Juice AKA Angel Town 2
R2 - United Kingdom - Second Sight
Review written by and copyright: Samuel Scott (19th August 2011).
The Film

Films about inner city life, and in particular, street 'thugs' or gangs, can go one of two ways. You get the good ones; gritty, close to the bone with violence shot in a certain way and with a story that can be quite deep about anything from revenge to sticking together. And then you get the bad ones; usually low budget knock-offs that use inner city violence and strong language with a formulaic story and a big name to sell discs whilst the film itself will generally have no real 'meaning' (Snitch'd being a great example). Usually, one thing both of these genre types have in common, is the appearance of a rap star, be it Ice Cube, Eminem (8 Mile), Snoop Dogg, Treach or Sticky Fingaz. Juice, has Tupac.

Tupac plays Bishop, one of four friends from the harsh streets of Harlem who spend their days in a local pool hall (ran by Samuel L. Jackson) hustling, playing truant from school, fighting and shoplifting.
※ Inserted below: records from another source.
First-principles data

Q: What does LDA on r2SCAN+rVV10 geometries give for an unsupported (111) nanosheet comprising 5 cationic layers of orthorhombic Pbcn-HfO₂ (ε∥ = -1.5% (biaxial), both faces clean, (hkl) in the 4.9 × 5.7 × 5.2 Å setting) (remark: not checked against measurements)?
A: The total energy of the uncleaved crystal at matching strain relative to that of undeformed monoclinic bulk (space group P21/c) is 184.8 meV per cation.

Task: estimate the rev-vdW-DF2 result for one Au atom on free-standing pristine monolayer 1H-NbS2 (where it lands) (remark: the same calculation in r2SCAN+rVV10 missed its lab check).
Answer: distance from the sheet's mid-plane 2.92 Å

Q: What does a collision-limit estimate on PBE0-D3(BJ) give for the gas-phase reaction Cd(OMe)2 → Cd(OMe) + OMe (remark: not checked against measurements)?
A: The log10 k∞ (s⁻¹), upper bound, 200 °C is -9.0, the log10 k∞ (s⁻¹), upper bound, 300 °C is -4.2 and the log10 k∞ (s⁻¹), upper bound, 400 °C is -0.8.

Q: What does ωB97M-V//ωB97X-D3(BJ) give for the gas-phase electron-impact dissociative ionization e + Si(CF₃)Cl₃ → SiCl₃⁺ + CF₃ + 2e (remark: not checked against measurements)?
A: The reaction threshold energy from thermochemistry at 0 K is 11.47 eV.

Task: estimate the r2SCAN+rVV10 result for a 2-atom Au nanocluster on a single-layer 1T-HfS₂ nanosheet (most stable configuration found, no reaction with the surface) (remark: this method missed its lab check; rests on an intact structure that is metastable against reacting with the surface).
Answer: island binding energy per atom with respect to well-separated adatoms (> 0 if bound) 0.74 eV and ΔE for detaching one adatom to infinite separation on the surface 1.48 eV

Q: What does HSE06 give for Hf₀.₅Zr₀.₅O₂ in the polar orthorhombic Pca2_1 structure doped with Sn at 6.25% of cation sites and containing uncompensated O vacancies at 1.56% of O sites (zero stress, single Hf₁₅Zr₁₅Sn₂O₆₃ SQS, single domain, axis 1 ∥ long axis, axis 3 ∥ P (fluorite reference)) (remark: not checked against measurements)?
A: The piezoelectric strain constant d33 is -1.6 pm/V, the piezoelectric strain constant d31 is -6.8 pm/V, the piezoelectric strain constant d32 is -2.1 pm/V, the piezoelectric strain constant d15 is -5.7 pm/V, the piezoelectric strain constant d24 is 6.0 pm/V and the substrate-clamped piezoelectric response d33,f along c is -3.67 pm/V.

Task: estimate the HSE06-D3(BJ)//r2SCAN+rVV10 result for the reaction PH3(g) → PH2* + H* (dissociative adsorption; PH2 goes to the Si atom and H to the Sb atom) at the two atoms of one dimer (bare Si and bare Sb) on clean Si(001)-2×1 (2.36 nm² cell) (remark: r2SCAN+rVV10 missed its lab check on barriers; its electronic state is in doubt).
Answer: ETS relative to separated reactants 0.20 eV and backward reaction barrier 0.91 eV

Q: What does ωB97M-V/SMD//B3LYP-D4 give for the Si–Si bond-breaking reaction of SiH₂(SiH₃)-SiH₃, a cluster model for silicon, with HF plus HCl in water (3 additional explicit water molecules, 1 M preassociated etchant, direct pathway without adduct formation) (remark: this method missed its lab check; a structure keeps a stray imaginary mode)?
A: The E_elec(RC) rel. to isolated reactants is -22.5 kJ/mol.

Task: estimate the DD-PBE0 result for fluorine substituting for oxygen in amorphous indium gallium zinc oxide (In:Ga:Zn = 3:2:1) (at an O site originally bonded to Ga at 1.88 Å, Zn at 2.15 Å, In at 2.17 Å, Ga at 2.25 Å, Fermi level at the conduction band minimum, against ½F2 and ½O2) (remark: a learned potential made the glass; not checked against measurements; one site in one model).
Answer: ΔEf (charge +1) -0.61 eV and ΔEf (charge -1) -0.51 eV

Task: estimate the LAK on r2SCAN geometries result for an O atom (bonded to 1 In and 2 Ga at 1.91 to 2.15 Å) in amorphous InGaO_x (In/Ga = 1/1) (sample 2, generated by quenching, no defect introduced) (remark: such values missed their lab check; a learned potential made the glass).
Answer: nuclear quadrupole coupling constant C_Q of ¹⁷O 5.49 MHz

Q: What does RPBE ΔSCF on r2SCAN+rVV10 geometries give for an F atom (bonded to Si of the surface) of reacted hexafluorobutadiene (split into C4F5 (on Co and Si) and F (on Si)) on clean CoSi₂(111) with the surface stacking sequence Si/Co/Si (surface concentration Γ = 0.91 nm⁻²) (remark: its lab check passed, but had no case like this; other products may be lower)?
A: The F 1s XPS peak position on a Fermi-referenced binding-energy scale calibrated with one measured line is 684.50 eV.

Q: What does RPBE on r2SCAN geometries give for a recoiling Al atom in Al2O3 (corundum structure, bonded to 6 O, 190-atom cell at 0 K, kicked along [1 -0.81 -0.19 -0.49], 39° from pointing at a bonded neighbour, on a line that passes 0.7 Å from the Al atom 3.1 Å ahead, one trajectory after a recoil of 56.3 eV) (remark: not checked against measurements)?
A: The maximum potential energy along the trajectory relative to the perfect crystal is 38.66 eV.

Task: estimate the r2SCAN on HSE06 geometries result for C_B in h-BN (at the measured lattice, charge 0, spin 1/2, about C3v symmetry, nucleus: N with 3 B at 1.44 to 1.45 Å, 2.89 Å from the atom with the most spin, mean of 3 alike) (remark: in a test radical the isotropic part was over 25% off the all-electron value).
Answer: isotropic ¹⁴N hfcc 0.41 MHz and ¹⁴N anisotropic hyperfine constant b (A∥ = a + 2b) 0.62 MHz

Task: estimate the RPBE ΔSCF on r2SCAN+rVV10 geometries result for a surface Ru atom (bonded to H and 9 Ru; 1.2 Å below the adsorbate-free surface's top heavy atom; one of 2 alike) beside reacted SiH4 (split into SiH2 (on Ru) and 2 × H (on Ru)) on Ru(0001)-(2×2) with 0.25 ML of O in hcp sites (surface concentration Γ = 0.99 nm⁻²) (remark: its lab check passed, but had no case like this; other products may be lower).
Answer: Ru 3d5/2 XPS peak position on a Fermi-referenced binding-energy scale calibrated with one measured line 279.54 eV and Ru 3d5/2 binding energy shift relative to the substrate peak -0.46 eV

Q: What does transition-state theory on HSE06-D3(BJ)//r2SCAN+rVV10 give for the reaction P(SiH3)3(g) + Cl* → P(SiH3)2* + SiH3Cl(g) (exchange with a surface group; the two bonds swap partners) at a surface Ge atom next to Ge on Cl-passivated Si(001)-(2×1) (2.36 nm² simulation cell) (remark: not checked against measurements)?
A: The lg(k/s⁻¹), adsorbed state → TS, at 800 °C is 5.6 and the lg(k/s⁻¹), adsorbed state → TS, at 1000 °C is 6.2.

Task: estimate the harmonic transition-state theory on RPBE//rev-vdW-DF2 result for the reaction MoO(acac)2* → Mo(acac)2* + O* on Mo(110) (acac: acetylacetonate).
Answer: log10 of the forward rate constant in s⁻¹ at 200 °C 4.5, log10 of the forward rate constant in s⁻¹ at 300 °C 6.0, log10 of the forward rate constant in s⁻¹ at 400 °C 7.1 and log10 of the reverse rate constant in s⁻¹ at 300 °C, per site at unit coverages -1.1

Task: estimate the r2SCAN + spin-orbit coupling result for body-centered cubic Nb (remark: not checked against measurements; the phonons aren't converged).
Answer: ρ₀λ figure of merit in the constant-mean-free-path approximation 3.96 ×10⁻¹⁶ Ω m²

Q: What does HISS give for the SiO₂/4H-SiC(112̄0) interface with one nearby C atom replaced by Si (3.7 Å into the 4H-SiC from interface 2, at a site bonded to 4 Si, Fermi level at the VBM of 4H-SiC, against Si and graphite) (remark: one site in one model; includes a wider rearrangement of the stack; not converged with the cell's size; not checked against measurements)?
A: The ΔEf, charge state +1 is 2.91 eV.

Q: What does PBEsol give for the Σ37 (743)[-111] symmetric tilt grain boundary in fcc Rh (remark: the same calculation in r2SCAN missed its lab check)?
A: The GBE (grain boundary energy) is 1.536 J/m^2.

Task: estimate the RPBE result for Ru adatom at a close-packed W(110) step (remark: the same calculation in r2SCAN+rVV10 missed its lab check on metal adatoms).
Answer: adsorption energy at the step foot, relative to the free atom (negative = bound) -6.198 eV

Task: estimate the LDA result for Ce-doped tetragonal ZrO₂ (P42/nmc) with 18.8% of the cation sites substituted (fully relaxed, single Zr₂₆Ce₆O₆₄ SQS) (remark: the same calculation in r2SCAN+rVV10 missed its lab check).
Answer: orientationally averaged static dielectric constant, clamped cell 37.0, lowest principal low-frequency permittivity at constant strain, electronic plus ionic 25.8, intermediate principal static dielectric constant at constant strain 41.2 and largest principal static εr at constant strain 43.9

Q: What does rev-vdW-DF2 give for the reaction Ir(C2H4)2(Cp)* → Ir(C2H4)(Cp)* + C2H4* on Ir(211) (remark: this method missed its lab check; it probably has a faster way to split)?
A: The forward barrier Ea,fwd, referenced to the adsorbed reactant is 0.46 eV and the transition-state energy referenced to the vapour-phase reactant is -3.22 eV.

Q: What does PBEsol give for the band of the rock of CH3 bonded to C (mixed with the rock of CH3 bonded to N; the highest in wavenumber of 4 such; 3 modes per cell) at the reacting site after the step Ge-H* + Hf(NEtMe)4 → Ge-Hf(NEtMe)3* + HNEtMe on Ge(100)-(2×1), with one H on each dimer atom (1.3 nm² cell) (remark: not checked against measurements; the product may have lower forms; rough, from few k-points)?
A: The IR intensity per cell summed over both in-plane directions is 9.0 km/mol.

Q: What does TASK give for an N vacancy with added O near the interface of SiO2 on the polar faces of GaN (1.3 Å into the GaN from interface 1, the Ga face, (0001), of GaN against SiO2) (remark: one site in one model; the same calculation in HSE06 missed its lab check)?
A: The thermodynamic charge-state transition energy (+1/0) from the valence band top of GaN is 2.05 eV and the thermodynamic charge-state transition energy (0/-1) from the valence band top of GaN is 2.75 eV.

Q: What does HSE06 ΔSCF on r2SCAN+rVV10 geometries give for an O atom (bonded to C and Sn; accepting an H bond from O; one of 4 alike) of intact adsorbed Sn(OMe)4 on α-cristobalite SiO₂(101) with 4.9 Q³ silanols/nm² (surface concentration Γ = 0.61 nm⁻²) (remark: its lab check passed, but had no case like this)?
A: The EB(O 1s) (adsorbate-free surface E_vac = 0, calibrated to one experimental line) is 536.91 eV and the O 1s binding energy shift relative to the substrate peak is -1.04 eV.

Q: What does ωB97X-D3(BJ) give for the transition state of the gas-phase reaction Hf(CH3)2Cp2 + cyclo[OSiH2OSiH2OSiH2] → Hf(OSiH2OSiH2OSiH2(cyclo[CHCHCHCHCH]))(CH3)2Cp (singlet path; second reactant: a molecular model of a siloxane ring of three Si; surface modeled: silica) (remark: another of the model's groups binds in the highest saddle, which may lie too low)?
A: The imag. freq. (abs. value) is 124 1/cm, the Hf–Si bond length (additional bond between the reactants) is 2.98 Å, the Mayer bond order of the additional Hf–Si bond between the two reactants is 0.19, the Hf–H bond length (additional bond between the reactants) is 2.26 Å, the Mayer bond order of the additional Hf–H bond between the two reactants is 0.17 and the C–Si bond length (additional bond between the reactants) is 2.50 Å.

Task: estimate the ωB97X-D3(BJ) result for gaseous AlMe2(NH2) (name: amidodimethylaluminium).
Answer: distance between the central Al atom and a coordinating C atom 1.955 Å, Al–N distance 1.777 Å, ∠C–Al–C 123 deg and angle between the Al–C and Al–N bonds 119 deg

Q: What does r2SCAN give for Cl at the Ir(111)/TiN(111) coincidence interface with N-terminated TiN (Ir-site substitutional solute 1.2 Å off the interface plane, 1 solute per 1.02 nm², 16:13 surface-cell ratio, 13.9° in-plane rotation, TiN under 0.8% and 0.8% strain) (remark: not checked against measurements; an idealized interface, with no sites tried inside the TiN; the solute relaxes over 1 Å off that site)?
A: The energy of the segregated solute minus that of the solute on a substitutional site in bulk Ir is -2.99 eV.

Q: What does r2SCAN+rVV10 give for P42/nmc-phase ZrO₂ (tetragonal) (pinned to the (001) surface mesh of the polar phase at -3% biaxial strain, own lowest-energy film orientation) (remark: not checked against measurements)?
A: The ⟨ε∞⟩ is 5.10.

Task: estimate the r2SCAN with semicore states result for an O atom (bonded to 1 In, 2 Ga and 1 Zn at 1.87 to 2.37 Å) in low-density non-crystalline InGaZnO₄ (mass density 5.24 g/cm³) (sample 6, generated by quenching, no defect introduced) (remark: such values missed their lab check; a learned potential made the glass; the sign means little, as η is near 1).
Answer: nuclear quadrupole coupling constant C_Q of ¹⁷O 2.73 MHz

Q: What does RPBE give for Mn on Au's site in Au [Fm-3m] (remark: the same calculation in PBEsol missed its lab check)?
A: The V_rel is -2.3 Å3, the dE_f/dε for biaxial strain in the (111) plane, tension positive is 10 meV/% and the strain coefficient of the formation energy for uniaxial stress along [100], tension positive is 1 meV/%.

Q: What does r2SCAN+rVV10 give for one Sn atom on free-standing nanoporous graphene with a pore made by removing one carbon hexagon, its 6 rim atoms replaced by N (remark: not checked against measurements; the atom falls into the opening, which then holds it; leaving the opening costs more)?
A: The cross-layer diffusion barrier starting at the landing site is 0.00 eV.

Although they take part in lower end criminal activity, they run away from anything more. However, hungry for power and happiness (which they refer to as 'the juice'), they decide to rob a local convenience store where Bishop shoots dead the owner. As things spiral out of control, their lives are changed forever.

Omar Epps (TV's House), Tupac Shakur (Poetic Justice), Jermaine Hopkins (Lean On Me) and Khalil Kain (TV's Girlfriends) play the four friends; Q, Bishop, Steel and Raheem well and their characters gel together perfectly. The characters themselves are developed throughout the film enough to get you to know their personality strengths and weaknesses fast, especially in the opening few scenes. We also get cameos from Samuel L. Jackson (Jackie Brown) as the owner of the local pool hall/arcade where the kids hang out when cutting school and from Queen Latifah as the owner of the club holding the Mixxmaster competition that Q enters. Both Jackson and Latifah appear a couple of times and although their screentime is short they are both welcome additions.

Director Ernest R. Dickinson, who was cinematographer on Spike Lee's early films, made a good first impression for his first feature length movie, working well with cinematographer Larry Banks to give the film that gritty, dark feel. As he also co-wrote the screenplay with Gerard Brown, it is obvious he achieved the look and feel he was aiming for.

As far as the story goes, it isn't the most original, however the character development, above average cast and gritty feel make this one of the better films based around inner-city life and what people feel they must do for respect of the nineties.


Second Sight have presented the UK DVD debut of Juice anamorphically in the original aspect ratio of 1.85:1. There is some noticeable grain here and there but it adds to the feel of the film instead of detracting from your enjoyment. A couple of scenes seem overly dark at times but I believe that to be a move made purposely by Ernest R. Dickinson.


Unfortunately, despite the US release from Paramount featuring a 5.1 track, Second Sight have only provided us with a single English Dolby Digital 2.0 Stereo option. Dialogue is clear, sound levels consistent and background hiss is minimal but the lack of a 5.1 track is a missed opportunity. No subtitles have been provided.


Nothing at all.


Dark, gritty, urban thriller worthy of a purchase. Picture and audio quality isn't reference quality but is more than adequate.